Ruth Wright, the former state representative from Boulder, articulated the concerns in a comment to the Planning Board: "Protect our citizens as they deserve," she said. "Don't lull them into complacency and a false sense of security, only to be stunned, shocked and damaged by the next big one."
Jeff Arthur, who directs utilities for Boulder's Public Works Department, said the flood preparations being discussed for CU South are in fact consistent with those being made elsewhere.
"We are on a pretty slow pace to even build 100-year mitigation," Arthur told the city's leaders. "We've been going through the process of updating maps and mitigation studies. We probably have 100 years worth of projects.
He acknowledged that "to some degree, recent experience has been moving to lower design form so we can actually move something forward."
Preparing for a flood level more significant than a 100-year event affords the city an "incrementally higher level of protection," Arthur said, but also costs more, takes longer and requires use of more of the CU South property.
What's known for now is that the land-use changes theoretically soon to be voted on would, according to city staff, involve different portions of the site being dedicated to development — and conservation, open space or recreation — in addition to the flood mitigation work.
The university says it will develop no more than 50 percent of the site, and has tentatively proposed using about 80 acres for flood mitigation, and another 80 acres for preservation of existing natural areas. Some additional acreage would likely feature trails, bikeways and public green areas, CU says.
Draper promised the university would not use the site to develop tower-style dormitories, a la Williams Village, nor football facilities and first-year student housing.
Noting that CU, as a state entity, is not subject to the same zoning and design guidelines as others who develop in the city, Councilman Sam Weaver asked Draper if the university has a sense of how tall potential buildings on the site might be.
She said there were no plans to speak of, regarding height, though she added, "We're open to discussing."
In a lengthy presentation to the council and Planning Board, Draper said continually that the university prefers to defer to the city on flood issues. At one point, Morzel posed a roughly six-minute question on that topic, to which Draper made clear in just a few words that CU doesn't want to be the decision-maker on flood risk, and would like to see the berm study, adopted by the council in 2015, moved forward.
"We've been discussing a flood mitigation plan for nigh on 15 years here," Draper said. "The city staff, with the help of some consultants, did an extensive job on this. FEMA relooked at all the plans. We've finally got a plan we can move forward with."
When pressed by Planning Board member Leonard May, though, as to whether the university would support flood mitigation work on the site even if the city decides ultimately not to annex, Draper was non-committal.
She said she'd be "surprised" to see an annexation agreement fall through, and focused on movement toward harmony between two institutions that as recently as 2003 had to discuss CU South in the company of a judge.

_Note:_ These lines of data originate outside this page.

Simulation summary

HgInPb (space group C2/m) by GGA-PBEsol => mean bond length between the Pb site and its 8 nearest neighbours 3.189 angstrom
BaPb2Ag3O6 (space group C2/m) by r2SCAN meta-GGA => mean bond length between the Pb site and its 8 nearest neighbours 2.810 angstrom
Formula  Space group  System  Theory  Remark  Result  experiment
YAlB2N4  P3m1  -  HSE06@PBE  -  computed band-gap energy 2.05 eV  -
rhombohedral Al4C3  -  +4.5% biaxial strain parallel to (0001)  GGA-PBE  -  out-of-plane strain ε⊥ for the (0001) orientation -1.262 %  -
BiSbSe2Te  -  two-dimensional structure, both in-plane lattice constants changed by -2%  GGA-PBEsol  -  EA 4.47 eV  -
SiZrO4  I-4m2, tetragonal  (001) plane strained biaxially by -3.6%, remaining dimensions unchanged  GGA-PBE  without LO-TO splitting  top zone-centre optical mode 855 cm⁻¹  unstrained SiZrO4 (zircon, tetragonal, I41/amd): highest zone-centre phonon 1008 cm⁻¹ (Raman spectroscopy)
MnCr2O4  F-43m, cubic  +2% biaxial strain parallel to (001)  SevenNet-0 (machine-learned potential)  -  atomic volume 11.4 A^3/atom  unstrained MnCr2O4 (Fd-3m): volume 10.72 Å³/atom (diffraction)
ZrWSSe3  P3m1, trigonal  -  PBE+D3(BJ)  -  ρ 7.088 g cm⁻³; mean nearest-neighbour distance 2.572 Å; unit cell dimension a 3.420 Å; unit cell dimension c 12.59 Å; mean distance between the zirconium site and the 6 closest atoms 2.648 Å  -
α-Na2Ti3Cl8  -  -  r2SCAN+rVV10  doubtful: it includes the strain energy of another functional's geometry  formation energy -1.88 eV per atom  -
HfTaMoC3  P-3m1, trigonal  0% unlike-species pairs, P-3m1 ordering  r²SCAN  -  atomic volume 11.3 A^3/atom  -
S  C2/m, monoclinic  pressurized to 4.5 GPa  LAK  -  computed band-gap energy 0.00 eV  S (Fddd) at ambient pressure: band gap 2.65 eV (298 K)
MoCrO6  Amm2  +0.75% biaxial strain in the (001) plane  r²SCAN  -  direction-averaged hole mass mh (harmonic mean) 1.535 m_e; energy relative to the unstrained structure 0.746 meV per atom; average in-plane stress (tensile positive) 1.297 GPa  -
AsAl2B3N6  Amm2, orthorhombic  -  PBE+D3(BJ)  -  density of states N(E) averaged over approximately EF ± 0.4 eV 0.282 states/eV per atom  -
Ga2TaNbN4  P3m1, trigonal  10% unlike-species pairs, P3m1 ordering  GGA-PBE  -  computed band-gap energy 0.00 eV  -
VO  I4/mmm, tetragonal  pressurized to 4 GPa  GGA-PBE  -  atomic volume 9.5 A^3/atom  VO (Fm-3m) at ambient pressure: volume 8.57 Å³/atom (diffraction)
cubic Rb2SnBr6  -  +3% biaxial strain parallel to (110)  DFT-LDA  -  atomic volume 31.1 A^3/atom  -
In8P3As5  Pm, monoclinic  46% unlike-species pairs, Pm ordering  LAK  -  direction-averaged hole mass mh (harmonic mean) 0.153 m_e  -
TiNbRu2  Fm-3m, cubic  -  MACE-MPA-0 (machine-learned potential)  without LO-TO splitting  top zone-centre optical mode 224 cm⁻¹  -
Bi2S3  -  two-dimensional structure  PBE0@PBE  -  computed band-gap energy 2.31 eV  -
SiSn  P3m1, trigonal  -1.5% biaxial strain parallel to (0001)  GGA-PBE  -  unit cell dimension a 4.221 Å; unit cell dimension c 14.09 Å; ρ 4.484 g cm⁻³; mean nearest-neighbour distance 2.537 Å; d_min(Sn–first shell) 2.599 Å; longest center-to-vertex distance in the Sn coordination polyhedron 2.873 Å  -
NaLiBi2O6  R3, rhombohedral  -  r²SCAN  doubtful: it includes the strain energy of another functional's geometry  formation energy -1.29 eV per atom  -
SnTe2  Fd-3m  -1.5% biaxial strain in the (001) plane  PBE+D3(BJ)  -  atomic volume 31.3 A^3/atom  -
Ga3Ni3P4Cl4  Imm2, orthorhombic  -  GGA-PBE  -  formation energy -0.40 eV per atom  -
ZrTi2V2N5  Immm  -  GGA-PBE  -  formation energy -1.39 eV per atom  -
HgBe3S2Se2  Pmm2, orthorhombic  +1% biaxial strain parallel to (010)  r²SCAN  -  computed band-gap energy 1.82 eV  -
antifluorite K2Se  -  +1.5% biaxial strain parallel to (001)  DFT-LDA  -  energy relative to the unstrained structure 1.795 meV per atom; average in-plane stress (tensile positive) 0.546 GPa  -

Simulation summary

1. Hf<sub>4</sub>NbC<sub>3</sub>N<sub>2</sub> (010) surface in Imm2, 6.8 Å thick film: PET-OMAD-S (machine-learned potential) surface energy σ 1.7 J m-2
2. B1 titanium(IV) carbide (110) surface, 4.6 Å thick film: DFT-PBE surface energy σ 3.7 J m-2 [measured: TiC (Fm-3m): mean surface energy 1.19 J/m² (polycrystal)]
3. TaNbO<sub>5</sub> in Cm: DFT-PBE cell length a 8.600 angstrom, unit-cell edge length b 6.743 angstrom, cell length c 5.846 angstrom
4. titanium orthosilicate in Cmmm, Ag-for-Si substitution, site fraction 1/4: DFT-PBEsol cell length a 6.314 angstrom, unit-cell edge length b 6.329 angstrom, cell length c 2.871 angstrom, average bond length at the dopant site (6 nearest neighbors) 2.043 angstrom, volume change per atom 4.861 %
5. germanium(II) sulfide (11-20) surface in R3m, 3.8 Å thick film: DFT-PBEsol E<sub>vac</sub> − E<sub>VBM</sub> 4.9 eV [measured: GeS (orthorhombic layered, Pnma): ionisation energy 5.74 eV (XPS)]
6. IrPtSi<sub>2</sub> in P2<sub>1</sub>/m, Sb-for-Si substitution (6-fold site), site fraction 1/16: DFT-PBEsol cell length a 5.439 angstrom, unit-cell edge length b 3.603 angstrom, cell length c 6.041 angstrom, average bond length at the dopant site (6 nearest neighbors) 2.618 angstrom, volume change per atom 2.092 %
7. TaNbN<sub>2</sub> (100) surface in Imm2, 4.4 Å thick film: rev-vdW-DF2 electronic DOS in a window of about ±0.2 eV centered on the Fermi energy 0.838 states/eV per atom
8. Li<sub>3</sub>In (100) surface in I4/mmm, 8.4 Å thick film: DFT (r2SCAN) work function Φ 3.4 eV
9. WMo2 in P-3m1, Zr substituting for W, 1 in 9: DFT (r2SCAN) electronic DOS in a window of about ±0.4 eV centered on the Fermi energy 0.493 states/eV per atom
10. Pb<sub>3</sub>ZrTi<sub>2</sub>O<sub>9</sub> in Pmm2, Ag-for-Pb substitution (site 2 of 2), site fraction 1/6: HSEsol calculated gap between the highest occupied and lowest unoccupied levels 1.712 eV, total spin magnetic moment of the cell 1 μ_B, highest spin moment of any atom 0.394 μ_B
11. wurtzite gallium monophosphide (10-10) surface, 10.0 Å thick film: PBE+D3(BJ) E<sub>vac</sub> − E<sub>VBM</sub> 5.2 eV [measured: GaP (F-43m): ionisation energy 6 eV (approximate)]
12. LaIr<sub>2</sub>As<sub>2</sub> in Cmme, Ga-for-As substitution (5-fold site), site fraction 1/12: DFT-PBE electronic DOS in a window of about ±0.4 eV centered on the Fermi energy 0.516 states/eV per atom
crystal; symmetry; theory; average bond length from Ag to its 12 closest atoms [angstrom]
Nb4Zn2AgAl6Si3; Pmm2, no. 25; PBEsol; 2.828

Formula  Symmetry  Functional  Smallest first-neighbour distance of nickel [Å]  First-shell Ni bond distance (max.) [Å]
monoclinic Pt₂Ni₃Cu₅  C2/m  GGA-PBE  2.559  2.620
monoclinic Co₃Ni₃Sn₄S₄  Cm  GGA-PBEsol  2.144  2.177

Draper said the university feels its relationship with the city is as good as ever, and Jones agreed.
While the university seems less than happy to discuss flood work if that work isn't coupled with development, Draper said it would be willing to accommodate a series of other city requests in the event of an annexation.
When Councilman Aaron Brockett asked if CU would guarantee housing on the site, and when Councilwoman Mary Young asked for a change in schedule for the public process, Draper said both could be done. In general, she suggested that the school's plans for the site aren't close to ready.
"I know there are some discussions that we must be talking about this in the dark of night, but we really haven't talked about it at all," Draper said.
Not all are convinced.
"There's a strong sentiment in the public that things are going to get really baked before they have an opportunity to participate in the public hearing," May said.
His concern was echoed by several on both the council and Planning Board.